This is just a thought, but perhaps she should stop snorting things into her nose. Psychotic or not, that can't be helping her any. Just an amateur opinion, free of charge. Two can play at that game!

*Gnashes teeth*

Tuesday, January 15, 2008

Late Christmas!

I'm going to brag a bit here. Being in law school, many of my more materialistic desires are postponed (as is the hope that I will ever have confidence in my own intelligence again). But occasionally, the stars align and I have both excess Christmas money and a husband who has a discount at his job.

You see, for the past 5 years I've been living with this little tinker toy that my father dug out of a closet for me:


Enough was enough. So we got this:


Now you see the fireplace. Now you don't. *insert gleeful laugh* Ahem... No really, it's amazing what a bit of indulgence can do for one's spirit, especially in the midst of post-holiday, pre-finals blues.
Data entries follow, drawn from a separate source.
# Approximate values from a learned model for possibly hypothetical materials (not simulated directly)

amorphous Na53Ni47 oxide was studied in ML-r2SCAN with HSE06's shift (remark: a learned potential made the glass; this method failed a lab check), where its predicted Tauc gap equals 3.37 eV. AgCdAlTeSe2 (space group C2221) was studied in ML-HSE06+D3, where its predicted band gap equals 1.83 eV.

1. triclinic C14H8Sb2O6Mo (space group P-1): ML-r2SCAN+rVV10 ΔHf -0.3 eV per atom
2. Zn2Sc2S5 (space group I-4m2): ML-r²SCAN ΔHf -1.6 eV per atom
3. hexagonal Ir3Ru12Sc10Y5 (space group P63/mmc): ML-r²SCAN ΔHf -0.6 eV per atom
4. orthorhombic CCe3N6 (space group Cmc21): ML-r²SCAN ΔHf -1.2 eV per atom
5. monoclinic BaHf6In5MoPt3 (space group C2/m): ML-r²SCAN ΔHf -0.6 eV per atom
6. tetragonal As2GeIn4Te (space group I-42m): ML-r²SCAN ΔHf -0.3 eV per atom
7. monoclinic Al2CrInSe6 (space group C2/c): ML-r²SCAN ΔHf -0.9 eV per atom
8. monoclinic CoGa15O24 (space group C2): ML-HSE ΔHf -1.9 eV per atom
Estimates, from a fitted model

# ML-estimated band gap [eV]; ML-estimated thermal conductivity [W/(m K)]; ML-estimated static dielectric constant; ML-estimated Debye temperature θ_D [K]; ML-estimated melting point [kelvins]
Al0.2Si0.8C = 2.85 116 10.3 1037 2647
Bi2Ru1.84Mo0.16O7 = 0.47 2.38 43.1 342 1359
CeS2SbN = 1.41 1.45 28.0 261 1330
Tl2SeCl6 = 2.52 0.56 12.4 147 675
CdFe2Ge2Se4S = 0.96 0.90 21.1 221 1012
Mn0.56Zn0.44SiN2 = 3.73 10.4 10.6 698 1843
Ba2HfTiO6 = 3.34 4.68 60 482 2557
PrMoClO4 = 3.24 2.52 11.4 304 1485
In2Sn9Pt3S27 = 1.67 2.19 14.7 242 1049
NiZn3Te4 = 0.86 2.10 14.4 208 1160
KTl2BiBr6 = 2.41 0.259 19.4 113 678
Al0.77In0.23As0.62Sb0.38 = 1.59 6.2 12.2 305 1303
CsPbBr2.14Cl0.86 = 2.45 0.308 25.3 127 784
BaCeCuSe3 = 1.71 0.98 14.5 214 1517
Ag3YC3O9 = 3.50 1.06 11.2 301 1004
CsMnS4 (Pnma) = 2.00 1.22 7.5 178 895
Ge3Te2Se = 0.63 1.07 90 214 882
Na3In3BeS7 = 3.01 1.17 11.6 259 1107
Ir0.6365Rh0.0335S2 = 1.59 10.4 13.0 387 1443
Li2SeW2O9 = 3.98 1.58 12.5 306 1003
Al0.14Ga0.86As = 1.58 11.7 12.6 342 1411
Ba2V2(SeO5)3 = 2.80 1.68 11.4 303 1059
LiMnHSeO5 = 2.97 1.54 7.9 372 888
KEuZrS3.7Te0.3 (P21) = 1.38 1.19 13.7 224 1370
CaZn2Sb1.7P0.3 = 0.31 2.19 21.1 247 1223
Ge1.29Sn0.71Sb2Te5 (P-3m1) = 0.45 0.53 167 176 778
Rb2BiP2S7 = 2.07 0.66 13.5 190 871
N2Mo(GeO2)6 = 3.49 3.85 9.4 375 1235
TaRbO7Se2 = 4.50 1.53 19.6 264 1145
CaYNbO5 = 4.02 2.10 23.5 495 2083
Cl4InZn = 3.96 0.98 7.5 171 580
Ba0.05Sn0.95Te = 0.28 2.24 176 197 1068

Values estimated by a neural network for real and hypothetical materials (not first-principles results)

ML-HSE06 + spin-orbit coupling run on interface of In₀.₁₂₅Al₀.₃₇₅Ga₀.₅N with AlₓGa₁₋ₓN (x = 0.9375) on a (101̄0) GaN substrate (remark: this method failed a lab check) finished: conduction band lineup (second layer measured from the first layer) = 1.03 eV
ML-r2SCAN run on CaLaO(BO3) (Pnma), (210) surface, from the bulk band edges finished: VBM depth below vacuum = 5.61 eV
ML-r2SCAN run on AlSc4O5 (I-4) finished: heat of formation = -3.07 eV per atom
ML-r2SCAN run on amorphous Sb15Mg33Te52 (remark: a learned potential made the glass) finished: ε(0) = 19.1
ML-r²SCAN, from the Fermi surface run on cubic HfZnNi₃Au₁₇ (Fm3̄m, cubic) finished: ⟨ωp⟩ = 4.52 eV
ML-HSE06 run on rhombohedral Si₅H₁₄C₅O₂ (R3̄m, rhombohedral) finished: estimated bandgap = 5.56 eV
ML-r2SCAN run on solid solution of mercury in silver at a temperature of 700 K finished: GB segregation free energy = -0.13 eV
ML-r2SCAN run on Ta2NH (Pbcn) finished: resistivity ρ at 300 K = 24.9 μΩ·cm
Estimates from a network trained on simulations for known or invented materials (not simulated directly).

1. amorphous GeTeS (atomic ratio Ge:Te:S = 36:37:27): ML-r2SCAN meta-GGA (remark: a learned potential made the glass) static dielectric constant 16.8
2. Zn4P6N12Se in Pca21: ML-r2SCAN meta-GGA static relative permittivity 8.5
3. hexagonal V14As7Pd7W in P-62m: ML-r2SCAN meta-GGA (remark: without LO-TO splitting) highest optical phonon frequency at Γ 307 cm-1
4. tetragonal HoTa15Nb3Fe3 in P-4m2: ML-r2SCAN meta-GGA ρ(300 K) 85 micro-ohm cm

Y<sub>2</sub>Pd<sub>3</sub>CuGa<sub>4</sub> (space group P-4m2, tetragonal)
functional: ML-r²SCAN
states at the Fermi level: 0.564 per eV per atom

Lu<sub>2</sub>CoPbN (space group P4/mmm, tetragonal)
functional: ML-r²SCAN
mean interband ε2 from 800 to 2500 nm: 25.2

A fitted model's guesses for possibly hypothetical materials (not calculations).

[ML-DFT-r2SCAN] Zn₅Al₁₆Ti₂Hf₂ (P4/mmm, tetragonal): ωp,max = 4.65 eV
[ML-DFT-r2SCAN] Cu₂₁Fe₂₄Mn₃Sc₄ (C2/c, monoclinic): ωp,max = 3.56 eV
[ML-r2SCAN+rVV10 with HSE06 band edges] Pm-3m VRh3(111) on Pbcn MgNb2O6(100) (remark: this method failed a lab check): φBp = 3.83 eV
[ML-DFT-r2SCAN] GaZnMgBa (R3m, rhombohedral): colour parameter L* = 76.0
[ML-r2SCAN+rVV10] Fm3̄m MgSe(100)/Fm3̄m AgCl(100) junction: interface dipole potential step ΔV = -0.22 eV
[ML-DFT-r2SCAN] Mo₂VP₂S₁₁IO₅ (Pnma, orthorhombic): predicted band gap volume deformation potential = 0.54 eV
[ML-DFT-r2SCAN] BiKO₂ (R3̄c, rhombohedral): electronic polarisability = 9.0 Å³ per formula unit
[ML-r2SCAN + spin-orbit coupling] S₃₂H₂₆O₂ (P1̄, triclinic): conduction band spin splitting parameter αc = 0.0000 eV Å
[ML-DFT-HSE06] Ga₂ZnSrS₅ (Pna2₁, orthorhombic): electronic polarisability = 27.4 Å³ per formula unit
[ML-DFT-HSE06] RbK2Ho(PO4)2 (P-3m1): electronic polarisability = 17.2 Å³ per formula unit
[ML-r2SCANh] V₁₇Ti₅Cu₂O₄₈ (C2, monoclinic): net magnetic moment μ = 0.082 Bohr magnetons per atom
[ML-r2SCAN+U shifted to the HSE06 gap] Mo₂Cr₃Mn₃O₁₆ (R3̄, rhombohedral): predicted excess of the optical onset over the energy gap = 0.079 eV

Properties predicted by machine learning for materials that may not exist (not first-principles results).

Calculations on V_{Sc}^0 in Sc2CuGe (space group Amm2, orthorhombic) (μ_Sc at the Sc-rich limit) with ML-r2SCAN yield an energy of formation of 2.87 eV.
With ML-r²SCAN+rVV10, we obtain for V_{Na}^0 in Na3Y2ScS6 (space group C2/m, monoclinic) (μ_Na at the Na-rich limit) an energy of formation of 3.94 eV.
With ML-r²SCAN+rVV10, we obtain for V_{As}^0 in ordered Ga0.5Al0.5As (space group I-42d, tetragonal) (μ_As at the As-rich limit) an energy of formation of 4.20 eV.
With ML-r2SCAN, we obtain for V_{Sb}^0 in ordered Zr0.25Hf0.75Sb (space group Cmmm, orthorhombic) (μ_Sb at the Sb-rich limit) an energy of formation of 2.98 eV.
Calculations on a neutral Se vacancy in Cd6In3AsSe12 (space group C2) (Se-rich) with ML-r²SCAN+rVV10 yield an energy of formation of 1.79 eV.
Calculations on V_{N}^0 in La3B2N3 (space group P2/m, monoclinic) (μ_N at the N-rich limit) with ML-r2SCAN yield an energy of formation of 3.01 eV.
Calculations on V_{Mg}^0 in Na2Mg2O3 (space group P2_1/c, monoclinic) (μ_Mg at the Mg-rich limit) with ML-r2SCAN yield an energy of formation of 7.74 eV.
Calculations on v_{V}^0 in ScVO4 (space group I4_1/amd, tetragonal) (μ_V at the V-rich limit) with ML-r2SCAN yield an energy of formation of 12.94 eV.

Machine-learning estimates for materials that may not exist (not simulated directly)

| compound | symmetry | method | resistivity times mean free path along worst axis [×10⁻¹⁶ Ω m²] |
|---|---|---|---|
| La9Al4Zn3Pt8 | Pmmn | ML-r²SCAN | 51 |
| Ca$_2$Rh$_5$PGe$_2$ | R-3m | ML-r²SCAN | 39 |
| LaV$_2$Ir$_2$ | I4/mmm | ML-r²SCAN | 23 |
| Y3ScGa5 | P-62m | ML-r²SCAN | 29 |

Estimates, from a fitted model

For each compound: ML-estimated static relative permittivity; ML-estimated formation enthalpy [eV/atom]
magnesium neodymium bismuth oxide Mg4NdBi3O10 is 25.3, -2.35
calcium tantalum zirconium oxide Ca7Ta4Zr2O21 is 28.3, -3.44
SrH2O5Cl2 is 5.8, -0.91
NaGdTeWO8 is 13.3, -2.31
holmium zirconium niobium oxide HoZrNbO6 is 24.3, -3.51
Li3Y3S9As2 is 15.7, -1.53
SmHC3O8 is 7.2, -1.99
sodium vanadium zinc oxide NaVZnO4 is 8.1, -2.24
Ca4SCl6 is 8.5, -2.63
ErAlS3 is 13.9, -1.84
MgAuF5 (C2/c, #15) is 4.85, -2.22
calcium magnesium niobium sulfide Ca3MgNb2S9 (P-3m1, #164) is 21.7, -1.65
EuZrTaO6 is 27.1, -3.53
neodymium tantalum titanium sulfide NdTaTiS6 is 41.4, -1.57
Y2Ti2SiO9 is 22.0, -3.53
P42/mnm VTiFeO6 is 27.7, -2.47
Estimates, from a fitted model

For each compound: ML-estimated shear modulus [GPa]; ML-estimated formation energy [eV/atom]; ML-estimated bulk modulus K [GPa]; ML-estimated Debye temperature θ_D [kelvins]; ML-estimated thermal conductivity [W/m·K]
Ba0.42Pd4Sb2.82Sn9.18 | 30.4, -0.40, 80, 219, 13.7
Fe1 Hg1 | 35.7, 0.17, 90, 211, 19.8
In1 Se2 | 15.6, -0.47, 32.2, 182, 1.46
Cr3(SeO3)3H2O | 34.2, -1.46, 61, 389, 2.82
Al1 C1 | 117, -0.17, 181, 849, 24.3
Hg1 S3 Si1 | 14.2, -0.59, 27.0, 198, 1.17
Ba1 Fe2 Nd2 O7 | 71, -2.89, 148, 433, 3.58
Al6 Dy4 Pd15 | 60, -0.95, 139, 307, 32.7
Na0.15Li0.85F | 41.7, -3.17, 62, 636, 6.2
Fe0.5Zr0.5 | 65, -0.19, 137, 391, 45.9
Zr0.95Hf0.05C0.94 | 168, -1.07, 223, 690, 30.1
Ru2 S7 Sm2 | 50, -1.33, 104, 343, 2.67
Be2CeO4 | 78, -3.29, 151, 582, 6.6
Sm2SrAl1.96B0.04O7 | 108, -3.62, 170, 578, 3.35
Ni9 Pr2 Si1 | 60, -0.38, 139, 363, 15.9
As1 Eu1 K1 Ni1 S5 | 16.6, -1.03, 36.2, 228, 1.25
ReSi0.8Ge0.2 | 107, -0.29, 248, 352, 13.8
YbTi2S | 55, -1.11, 96, 310, 7.6
Ir3 Pt2 Sr3 Te2 | 38.4, -0.72, 98, 194, 8.9
Mg1.99Pd0.01Si0.79Ge0.2Sb0.01 [Fm-3m, #225] | 46.9, -0.26, 55, 538, 3.56
Al1 Pd2 Sn2 | 36.7, -0.60, 113, 247, 30.0
Pd5 Pt6 | 61, -0.03, 247, 258, 65
Ge2 Hf3 Si1 | 84, -0.80, 149, 358, 13.7
As2 O1 Si2 | 23.8, -0.84, 37.5, 304, 7.1
Al1 Cu2 V1 | 58, -0.11, 136, 364, 22.6
Co0.3Ru0.7Si | 104, -0.56, 218, 503, 5.7
Ti0.51Mn0.49N | 116, -1.22, 193, 633, 13.2
Au2BaAl2O7 | 33.1, -2.08, 75, 288, 3.00
Mg1 Ni2 Sb2 Zr1 | 55, -0.69, 102, 343, 3.43
Ca1 Ga2 Gd2 S7 | 27.9, -1.76, 63, 284, 1.03
Al3C2 | 109, -0.29, 172, 820, 17.0
ordered TiGe0.5Si0.5 | 84, -0.71, 136, 529, 12.8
| formula | functional | density [g/cm³] |
|---|---|---|
| Si15Ta11.8Al6.6Ti1.4O50.8N14.3 glass | an ML model of a learned potential | 4.48 |
| amorphous Si59Sr41 oxynitride with 28% N | an ML model of a learned potential | 3.51 |
| amorphous Ge39Si22Se34S5 | an ML model of a learned potential | 3.99 |
| Se-Ge glass (8 at.% Ge, balance Se) | an ML model of a learned potential | 4.02 |
| germanium tantalum aluminum oxide glass (Ge0.48Ta0.43Al0.09O2.17) | an ML model of a learned potential | 4.83 |
| aluminum lanthanum silicon oxide glass (Al0.64La0.26Si0.1O1.55) | an ML model of a learned potential | 3.94 |
| aluminum magnesium silicon strontium oxide glass (Al0.45Mg0.39Si0.08Sr0.08O1.305) | an ML model of a learned potential | 3.01 |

Not that this is healthy for my grades or my bank account to do all the time, but every once in awhile is fabulous.

Tuesday, January 8, 2008

Half Way There

So as I begin my 2008 blogging, I realize that I am officially on the downward slope. I have less law school ahead of me than I have behind me and it's rather shocking that a) I've survived and b) so has Jon. I guess this sort of thing is more easily celebrated when your law school has semesters and not quarters that bridge over Christmas break, but I still consider it an achievement.

Well, it would be an achievement if I had actually done something over break. Last year, I came back from Christmas, having done nothing, and freaked out that exams were shortly following. I swore not to do it again... and so, of course, I did. It's difficult for me to learn the most basic of lessons, apparently.

I hope that the second half of this quarter will go well. I hope that the second half of law school will too. I even dare to hope that it will be better than the first half. I hope that the past year and a half hasn't been simply a sinkhole for my money, time and sanity, and that I will not become the law school equivalent of Charlie Brown. What can I say? I'm nothing if not an optimist.